[Python-Dev] summing integer and class

Chris Kaynor ckaynor at zindagigames.com
Thu Oct 3 11:58:44 EDT 2013


This list is for development OF Python, not for development in python. For
that reason, I will redirect this to python-list as well. My actual answer
is below.

On Thu, Oct 3, 2013 at 6:45 AM, Igor Vasilyev <igor.vasilyev at oracle.com>
 wrote:

> Hi.
>
> Example test.py:
>
> class A():
>     def __add__(self, var):
>         print("I'm in A class")
>         return 5
> a = A()
> a+1
> 1+a


> Execution:
> python test.py
> I'm in A class
> Traceback (most recent call last):
>   File "../../test.py", line 7, in <module>
>     1+a
> TypeError: unsupported operand type(s) for +: 'int' and 'instance'
>
>
> So adding integer to class works fine, but adding class to integer fails.
> I could not understand why it happens.
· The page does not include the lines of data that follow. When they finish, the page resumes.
# Estimates from a network trained on simulations for possibly hypothetical materials

β-Al₀.₂₅In₀.₂₅Ga₁.₅O₃–β-In₀.₅Al₀.₅GaO₃ heterointerface, pseudomorphic on β-In₀.₂₅Ga₁.₇₅O₃(001) by an ML model of a dielectric-dependent hybrid with spin–orbit coupling (remark: this method failed a lab check) -> hole barrier from the first layer into the second -0.1 eV
β-AlGa₀.₇₅In₀.₂₅O₃–β-Ga₂O₃ heterointerface, pseudomorphic on β-In₀.₂₅Ga₁.₇₅O₃(010) by an ML model of a dielectric-dependent hybrid with spin–orbit coupling (remark: this method failed a lab check) -> hole barrier from the first layer into the second -0.1 eV
β-Ga₁.₅In₀.₅O₃–β-In₀.₂₅Al₀.₇₅GaO₃ heterointerface, pseudomorphic on β-Al₀.₂₅In₀.₂₅Ga₁.₅O₃(001) by an ML model of a dielectric-dependent hybrid with spin–orbit coupling (remark: this method failed a lab check) -> hole barrier from the first layer into the second 0.1 eV
PbTiO3/LaGa0.5Sc0.5O3 on LaGaO3(001) by an ML model of a dielectric-dependent hybrid with spin–orbit coupling (remark: this method failed a lab check) -> hole barrier from the first layer into the second 1.2 eV
β-Ga₁.₅Al₀.₅O₃–β-Al₀.₂₅In₀.₂₅Ga₁.₅O₃ heterointerface, pseudomorphic on β-Al₀.₂₅In₀.₂₅Ga₁.₅O₃(−201) by an ML model of a dielectric-dependent hybrid with spin–orbit coupling (remark: this method failed a lab check) -> hole barrier from the first layer into the second -0.1 eV
SrZr0.25Hf0.75O3/Ba0.5Pb0.5TiO3 on PrScO3(001) by an ML model of a dielectric-dependent hybrid with spin–orbit coupling (remark: this method failed a lab check) -> hole barrier from the first layer into the second -1.3 eV
β-Ga₀.₅Al₁.₅O₃–β-Ga₁.₂₅Al₀.₇₅O₃ heterointerface, pseudomorphic on β-In₀.₂₅Ga₁.₇₅O₃(001) by an ML model of a dielectric-dependent hybrid with spin–orbit coupling (remark: this method failed a lab check) -> hole barrier from the first layer into the second -0.2 eV
β-Al0.25In0.5Ga1.25O3/β-Al1.25In0.5Ga0.25O3 on β-Al0.5Ga1.5O3(001) by an ML model of a dielectric-dependent hybrid with spin–orbit coupling (remark: this method failed a lab check) -> hole barrier from the first layer into the second 0.3 eV
β-Al0.25In0.5Ga1.25O3/β-Ga2O3 on β-Y2O3(−201) by an ML model of a dielectric-dependent hybrid with spin–orbit coupling (remark: this method failed a lab check) -> hole barrier from the first layer into the second 0.2 eV
KNbO₃–Ba₀.₅Ca₀.₅Hf₀.₅Ti₀.₅O₃ heterointerface, pseudomorphic on KTaO₃(001) by an ML model of a dielectric-dependent hybrid with spin–orbit coupling (remark: this method failed a lab check) -> hole barrier from the first layer into the second 0.2 eV
β-Al₀.₅In₀.₂₅Ga₁.₂₅O₃–β-Ga₀.₇₅Al₁.₂₅O₃ heterointerface, pseudomorphic on β-Al₀.₅In₀.₂₅Ga₁.₂₅O₃(010) by an ML model of a dielectric-dependent hybrid with spin–orbit coupling (remark: this method failed a lab check) -> hole barrier from the first layer into the second 0.2 eV
Pb₀.₅Ca₀.₅TiO₃–SrTi₀.₅Hf₀.₅O₃ heterointerface, pseudomorphic on BaTiO₃(001) by an ML model of a dielectric-dependent hybrid with spin–orbit coupling (remark: this method failed a lab check) -> hole barrier from the first layer into the second 1.5 eV
K0.5Ag0.5Ta0.5Nb0.5O3/Ba0.5Pb0.5HfO3 on NdScO3(001) by an ML model of a dielectric-dependent hybrid with spin–orbit coupling (remark: this method failed a lab check) -> hole barrier from the first layer into the second -0.3 eV
KNbO₃–LaAlO₃ heterointerface, pseudomorphic on Ba₀.₅Pb₀.₅HfO₃(001) by an ML model of a dielectric-dependent hybrid with spin–orbit coupling (remark: this method failed a lab check) -> hole barrier from the first layer into the second 0.2 eV
PbHfO3/SrZrO3 on GdScO3(001) by an ML model of a dielectric-dependent hybrid with spin–orbit coupling (remark: this method failed a lab check) -> hole barrier from the first layer into the second 1.3 eV
Ba0.5Sr0.5HfO3/KNbO3 on KTaO3(001) by an ML model of a dielectric-dependent hybrid with spin–orbit coupling (remark: this method failed a lab check) -> hole barrier from the first layer into the second -0.3 eV
AgTaO₃–NaSb₀.₂₅Nb₀.₇₅O₃ heterointerface, pseudomorphic on PrScO₃(001) by an ML model of a dielectric-dependent hybrid with spin–orbit coupling (remark: this method failed a lab check) -> hole barrier from the first layer into the second 0.6 eV
PbZr0.25Ti0.75O3/Ba0.5Pb0.5ZrO3 on SrZrO3(001) by an ML model of a dielectric-dependent hybrid with spin–orbit coupling (remark: this method failed a lab check) -> hole barrier from the first layer into the second 0.3 eV
BaTi₀.₇₅Hf₀.₂₅O₃–PbTi₀.₅Zr₀.₅O₃ heterointerface, pseudomorphic on KTaO₃(001) by an ML model of a dielectric-dependent hybrid with spin–orbit coupling (remark: this method failed a lab check) -> hole barrier from the first layer into the second -1.0 eV
PbTiO₃–CaGe₀.₅Sn₀.₅O₃ heterointerface, pseudomorphic on SrTiO₃(001) by an ML model of a dielectric-dependent hybrid with spin–orbit coupling (remark: this method failed a lab check) -> hole barrier from the first layer into the second 1.8 eV
BaTi₀.₇₅Sn₀.₂₅O₃–KSb₀.₅Nb₀.₅O₃ heterointerface, pseudomorphic on BiAl₀.₂₅Sc₀.₇₅O₃(001) by an ML model of a dielectric-dependent hybrid with spin–orbit coupling (remark: this method failed a lab check) -> hole barrier from the first layer into the second 0.3 eV
BaTiO₃–PbSnO₃ heterointerface, pseudomorphic on BaSn₀.₇₅Ti₀.₂₅O₃(001) by an ML model of a dielectric-dependent hybrid with spin–orbit coupling (remark: this method failed a lab check) -> hole barrier from the first layer into the second -0.2 eV
KTa0.5Nb0.5O3/CaSnO3 on CaTiO3(001) by an ML model of a dielectric-dependent hybrid with spin–orbit coupling (remark: this method failed a lab check) -> hole barrier from the first layer into the second 0.6 eV
Pb₀.₅Ca₀.₅HfO₃–Ca₀.₅Ba₀.₅HfO₃ heterointerface, pseudomorphic on SrHfO₃(001) by an ML model of a dielectric-dependent hybrid with spin–orbit coupling (remark: this method failed a lab check) -> hole barrier from the first layer into the second 1.4 eV
β-Ga₀.₇₅Al₁.₂₅O₃–β-Ga₁.₂₅Al₀.₇₅O₃ heterointerface, pseudomorphic on β-Al₀.₂₅Ga₁.₇₅O₃(001) by an ML model of a dielectric-dependent hybrid with spin–orbit coupling (remark: this method failed a lab check) -> hole barrier from the first layer into the second -0.1 eV
La₀.₅Bi₀.₅Al₀.₂₅Sc₀.₇₅O₃–BaTiO₃ heterointerface, pseudomorphic on LaAl₀.₇₅Sc₀.₂₅O₃(001) by an ML model of a dielectric-dependent hybrid with spin–orbit coupling (remark: this method failed a lab check) -> hole barrier from the first layer into the second 0.9 eV
β-Al1.5In0.5O3/β-Al0.75In0.25GaO3 on β-Al0.25In0.25Ga1.5O3(−201) by an ML model of a dielectric-dependent hybrid with spin–orbit coupling (remark: this method failed a lab check) -> hole barrier from the first layer into the second -0.1 eV
BaZrO3/K0.5Ag0.5Nb0.25Sb0.75O3 on SrHfO3(001) by an ML model of a dielectric-dependent hybrid with spin–orbit coupling (remark: this method failed a lab check) -> hole barrier from the first layer into the second -0.5 eV
β-In0.25Ga1.75O3/β-Al0.75In0.5Ga0.75O3 on β-Al0.75Ga1.25O3(001) by an ML model of a dielectric-dependent hybrid with spin–orbit coupling (remark: this method failed a lab check) -> hole barrier from the first layer into the second -0.1 eV
Ca₀.₅Ba₀.₅HfO₃–Pb₀.₅Ba₀.₅TiO₃ heterointerface, pseudomorphic on Sr₀.₅Pb₀.₅Hf₀.₅Ti₀.₅O₃(001) by an ML model of a dielectric-dependent hybrid with spin–orbit coupling (remark: this method failed a lab check) -> hole barrier from the first layer into the second -1.3 eV
Ca₀.₅Ba₀.₅TiO₃–KNb₀.₂₅Ta₀.₇₅O₃ heterointerface, pseudomorphic on KTaO₃(001) by an ML model of a dielectric-dependent hybrid with spin–orbit coupling (remark: this method failed a lab check) -> hole barrier from the first layer into the second 0.3 eV
NaSbO₃–Bi₀.₅La₀.₅LuO₃ heterointerface, pseudomorphic on SrHf₀.₇₅Sn₀.₂₅O₃(001) by an ML model of a dielectric-dependent hybrid with spin–orbit coupling (remark: this method failed a lab check) -> hole barrier from the first layer into the second -1.4 eV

In objects/abstact.c we have the
> following function:
>

Based on the code you provided, you are only overloading the __add__
operator, which is only called when an "A" is added to something else, not
when something is added to an "A". You can also override the __radd__
method to perform the swapped addition. See
http://docs.python.org/2/reference/datamodel.html#object.__radd__ for the
documentation (it is just below the entry on __add__).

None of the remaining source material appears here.